Birds studied for clues to prairie loss
By Jules Struck
BOWMAN COUNTY, N.D. — There’s a stretch of Kim Shade’s ranch in the North Dakota Badlands where he used to look for a peculiar long-billed bird from the seat of his saddle. Now, all he sees there is a road leading to an oil rig.
“I used to see quite a few of them,” the cowboy said of the speckled, chicken-size bird called a long-billed curlew. The curlew’s absence is unsettling, he said.
“Our birds on the prairie are the same thing as a canary in a coal mine,” Shade said. “If we lose them, something’s wrong.”
Curlew territory has been slowly shunted westward in North Dakota following the retreat of the state’s dwindling grasslands.
That’s bad news for conservationists trying to salvage one of the country’s most threatened habitats, which has been hit hard by industry and crop development. It’s also a problem for ranchers, whose cattle rely on the health and sprawl of prairie as much as the curlews do.
So over the past year-and-a-half, scientists strapped GPS trackers to 15 curlews in North and South Dakota to figure out whether and how far they are being pushed from their remaining pastures. Researchers already have this and last year’s migration data, which tracks the paunchy birds’ flights south to Texas and Mexico.
As the data grows with each year’s migration, the scientists will have a clearer picture of where the curlews stop to nest.
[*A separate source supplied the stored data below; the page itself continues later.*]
Q: What does rVV10 give for 2H-MoTe2 [#194] (+4.5% shear strain between [1-100] and [0001])?
A: The lowest zone-centre optic mode frequency (negative when imaginary) is 19.20 1/cm.

Task: estimate the PBEsol result for Zr4Hf4SiGe3 [I4mm].
Answer: lowest zone-centre optic mode frequency (negative when imaginary) 58.23 1/cm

Calculated properties

HNiS2 in Cmcm (on the lattice of HFeS2) was studied in DFT-LDA, where its electronic density of states near the Fermi level (within about 0.2 eV) equals 0.384 states/eV per atom. Within DFT (PBEsol), HfTiN2 in P3m1 (+0.5% uniaxial strain along [1-100]) is found to have an electronic density of states near the Fermi level (within about 0.4 eV) of 0.347 states/eV per atom, an energy difference ΔE with respect to the unstrained lattice of 0.295 meV atom⁻¹ and an axial stress under uniaxial loading (tensile positive) of 2.088 GPa. A two-dimensional (2D) nanosheet of HfSnS2Se2 (-3% uniaxial strain in its plane, at right angles to a shortest lattice vector) was studied in DFT (PBE), where its energy difference ΔE with respect to the unstrained lattice equals 6.111 meV atom⁻¹ and its uniaxial stress as force per unit width (positive for tension) equals -1.303 N/m. L21 Ni2MnGe was studied in PET-OMat-S (machine-learned potential), where its formation energy equals -0.24 eV per atom. YInGa2O6 in P-3m1 was studied in r2SCAN meta-GGA, where its elastic constant C13 equals 148.7 GPa, its elastic constant C33 equals 274.7 GPa, its elastic constant C44 equals 106.9 GPa, its Poisson's ratio (Hill) equals 0.315, its polycrystalline P-wave velocity equals 6.942 km/s and its v_t (polycrystal) equals 3.606 km/s. Within DFT (PBEsol), Nb2W2Mo in C2/m (-1% biaxial strain in the (001) plane) is found to have a cell volume per atom of 16.1 Å^3/atom. Within DFT (PBEsol), a two-dimensional (2D) nanosheet of NaSbBr4 is found to have an electron affinity (EA) of 4.72 eV. LaIrGe3 in I4mm (at 2 GPa) was studied in DFT (PBE), where its lowest zone-center optical phonon frequency (negative if imaginary) equals 90.83 1/cm. Cs2AgYCl6 in Fm-3m (-2% biaxial strain in the (001) plane) was studied in DFT (PBEsol), where its lowest zone-center optical phonon frequency (negative if imaginary) equals -33.96 1/cm, its mean high-frequency relative permittivity equals 3.361, its zero-frequency electronic refractive index (directional average) equals 1.833 and its birefringence Δn (n_e − n_o) equals -0.023. Within LDA+U, B2AsPO8 in I-4 (remark: doubtful) is found to have a m_h* (harmonic average over directions) of 4.029 m0. cattierite (CoS2) (spins ferromagnetic) was studied in DFT (PBEsol), where its cell volume per atom equals 13.1 Å^3/atom. Experimentally, CoS2 (Pa-3) has a volume of 14.16 Å³/atom (295 K, diffraction). HfSiC2 in Pmm2 was studied in DFT (PBE) (remark: doubtful), where its mean Fermi velocity ⟨v_F⟩ equals 5.881 10⁵ m/s. Within r2SCAN+rVV10, PdPt2Co3O6 in C2/m (at 16 GPa) is found to have a cell volume per atom of 9.6 Å^3/atom. Within DFT (PBEsol), InBr in Cmcm (on the lattice of InI) is found to have a mean nearest-neighbour (NN) spacing of 2.967 Å and an average of the 5 shortest interatomic distances from the Br site of 3.283 Å. Ba2AlNbO6 in P4/mmm (on the lattice of Pb2AlNbO6) was studied in DFT (PBE), where its G_Hill equals 118.5 GPa, its Hill-averaged Young's modulus equals 295.3 GPa, its elastic constant C11 equals 355.7 GPa, its elastic constant C12 equals 122.7 GPa and its elastic constant C13 equals 126.3 GPa. Within vdW-DF, Sc3YIn2Ga3As9 in P31m (remark: doubtful: it includes the strain energy of another functional's geometry) is found to have a formation energy of -0.47 eV per atom.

Calculated properties

With r²SCAN+rVV10, we obtain for a free-standing (011) film of 8 cation layers cut from polar orthorhombic (Pca21) Hf0.5Zr0.5O2 (polar axis c, Hf and Zr in alternate planes, at +1.5% biaxial strain, with 1 × (OH⁻ added on the positive face and H⁺ added on the negative face) per 39 Å² cell) (remark: not checked against measurements) an eff. coordination no., cation layer 7 from the positive-polarization side of 6.7 and an eff. coordination no., cation layer 8 from the positive-polarization side of 5.2.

DFT results

We ran r2SCAN on a Ga atom (bonded to 4 O; 2.95 Å from the defect) at an O vacancy holding two H (charge 0; as two H on metals; the missing O was bonded to 1 In, 1 Ga and 1 Zn; nearest metals Ga at 2.0 Å, Zn at 2.2 Å, In at 2.2 Å, Ga at 3.0 Å and Zn at 3.7 Å) in InGaZnO4 in a low-density amorphous state at 4.75 g/cm³ (remark: not checked against measurements; a learned potential made the glass; with the core hole its sign may differ) and found that its initial-state Ga 1s binding-energy shift (relative to its element's mean in the defect-free film) is 0.23 eV and its initial-state Ga 1s binding-energy shift (relative to the same atom without the defect) is 0.07 eV.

The bird is an indicator species, they say, which means the curlew flight map will also help identify areas of importance to a host of other grasslands-reliant species, including cattle.
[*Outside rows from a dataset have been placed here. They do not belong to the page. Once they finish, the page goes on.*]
DFT results

AlGaIn3P5 (R3m) was studied in vdW-DF3-opt2, where its average volume per atom equals 23.7 Å³/atom.

Within MACE-MPA-0 (machine-learned potential), TaNb6Au (Pm-3) is found to have an average volume per atom of 18.2 Å³/atom.

zincblende ZnS (F-43m) (+2.25% shear strain between [110] and [001]) was studied in r²SCAN, where its mean NN distance equals 2.327 Å, its shortest center-to-vertex distance in the S coordination polyhedron equals 2.327 Å and its distance from S to its farthest first-shell neighbor equals 2.341 Å.

Zn2AuLaGe (Imm2) was studied in r²SCAN, where its lattice parameter along the a axis equals 4.286 Å, its b equals 4.344 Å, its lattice parameter c equals 10.70 Å, its ρ equals 8.988 g/cc and its mean NN distance equals 2.667 Å.

Within PET-OMat-S (machine-learned potential), BeCaBaSb2 (Cmc21) (+1.6% biaxial strain in the (100) plane, other dimensions held) is found to have a strain-induced change in total energy of 3.715 meV atom⁻¹ and an average in-plane stress (tensile positive) of 1.200 GPa.

AgGaGeO4 (I-4) was studied in MACE-MPA-0 (machine-learned potential), where its formation energy per atom equals -1.54 eV/atom.

Within SevenNet-l3i5 (machine-learned potential), Ag3InAl6 (P-3m1) (remark: doubtful: it relaxed to a cell whose proportions differ from the given one's by over 8%) is found to have an average volume per atom of 18.0 Å³/atom.

Cu2Rb2SeTe (P-6m2) was studied in PET-MAD-S 1.6 (machine-learned potential) (remark: without LO-TO splitting), where its highest optical phonon frequency at Γ equals 207 cm^-1.

Within GGA-PBEsol, FeSbAs (Pmn21) is found to have an average volume per atom of 17.0 Å³/atom.

Within DFT-LDA, IrV (Pm-3m) is found to have a total magnetic moment per atom of 0.49 Bohr magnetons per atom.

Within GGA-PBEsol, CrB-type NbB (Cmcm) (+4.5% biaxial strain in the (010) plane) is found to have a lowest zone-centre optic mode frequency (negative when imaginary) of 189.4 cm^-1.

TiBaS3 (C2/m) (on the lattice of BaHfS3) was studied in HSEsol, where its calculated VBM–CBM gap equals 0.78 eV. Experiment gives unstrained TiBaS3 (quasi-1D hexagonal, P63cm) a band gap of 0.28 eV (optical absorption).

Within DFT-LDA, CuAuF6 (R-3) (remark: doubtful: it relaxed to a cell whose proportions differ from the given one's by over 8%) is found to have a lowest zone-centre optic mode frequency (negative when imaginary) of 66.32 cm^-1.

Within GGA-PBEsol, SbB4P3As2 (R3m) (at 6 GPa) is found to have an average volume per atom of 14.0 Å³/atom.

Ru4Sr2Ge2AsP (Amm2) (-1% biaxial strain in the (100) plane) was studied in r²SCAN, where its lowest zone-centre optic mode frequency (negative when imaginary) equals 110.8 cm^-1.

Within GGA-PBEsol, MnTiBaP2O (Pmmm) is found to have a lowest zone-centre optic mode frequency (negative when imaginary) of -149.1 cm^-1.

“What’s good for the bird is good for the herd,” said Kevin Ellison, program manager at American Bird Conservancy and point person for the North Dakota part of the curlew project.
Most remaining grassland is privately owned, which leaves it unprotected and open to development, Ellison said.
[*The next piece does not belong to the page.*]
At the HSE06 on r2SCAN+rVV10 geometries level, an isolated slab with 8 metal-atom layers built from bulk non-polar Pbcn Hf0.5Zr0.5O2 in the (100) orientation (indices defined for lattice constants 4.9, 5.7, 5.2 Å, hafnium and zirconium occupying alternate planes, nothing adsorbed) (remark: not checked against measurements; the k-mesh can miss a band edge) shows an average ionization potential of the two surfaces of 8.33 eV, an EA (average of both surfaces) of 2.75 eV and a computed band gap Eg (counting any surface states) of 5.6 eV.
At the r2SCAN+rVV10 level, a free-standing (-101) film of 8 cation layers cut from monoclinic (P21/c) HfO2 (with 1 × (3 O replaced by 2 N) on each face per 35 Å² cell) (remark: not checked against measurements; the k-mesh can miss a band edge) shows an average ionization potential of the two surfaces of 6.47 eV, an EA (average of both surfaces) of 2.27 eV and a computed band gap Eg (counting any surface states) of 4.2 eV.
At the r2SCAN+rVV10 level, an isolated slab with 6 metal-atom layers built from bulk non-polar Pbcn ZrO2 in the (100) orientation (indexed with a = 5.0 Å, b = 5.6 Å, c = 5.2 Å, no adsorbates) (remark: not checked against measurements; the Pbcn crystal isn't quite a minimum; it may have no barrier to the lower form; only metastable; the k-mesh can miss a band edge) shows an ionization energy of the surface with the higher vacuum level of 7.06 eV, an ionisation potential referenced to the lower of the two faces' vacuum levels of 7.03 eV, a χ (face with higher E_vac) of 3.44 eV, an electron affinity χ at the face with the lower vacuum level of 3.41 eV and a computed band gap Eg (counting any surface states) of 3.6 eV.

Only about a quarter of North Dakota’s original grasslands remain unfarmed or undeveloped. More than 2 million acres are plowed up each year in the Great Plains,
which stretch from southern Saskatchewan and Alberta in Canada south to the Gulf of Mexico, according to a 2021 World Wildlife Fund report.
Farmed cropland isn’t good enough for many grasslands birds, because traditional agriculture destroys biodiversity in the soil and pesticides rob the ground of the tiny invertebrates that feed the birds.
But ranchers own or use a lot of the remaining grasslands, which makes them de facto stewards of curlew country and crucial partners to conservationists.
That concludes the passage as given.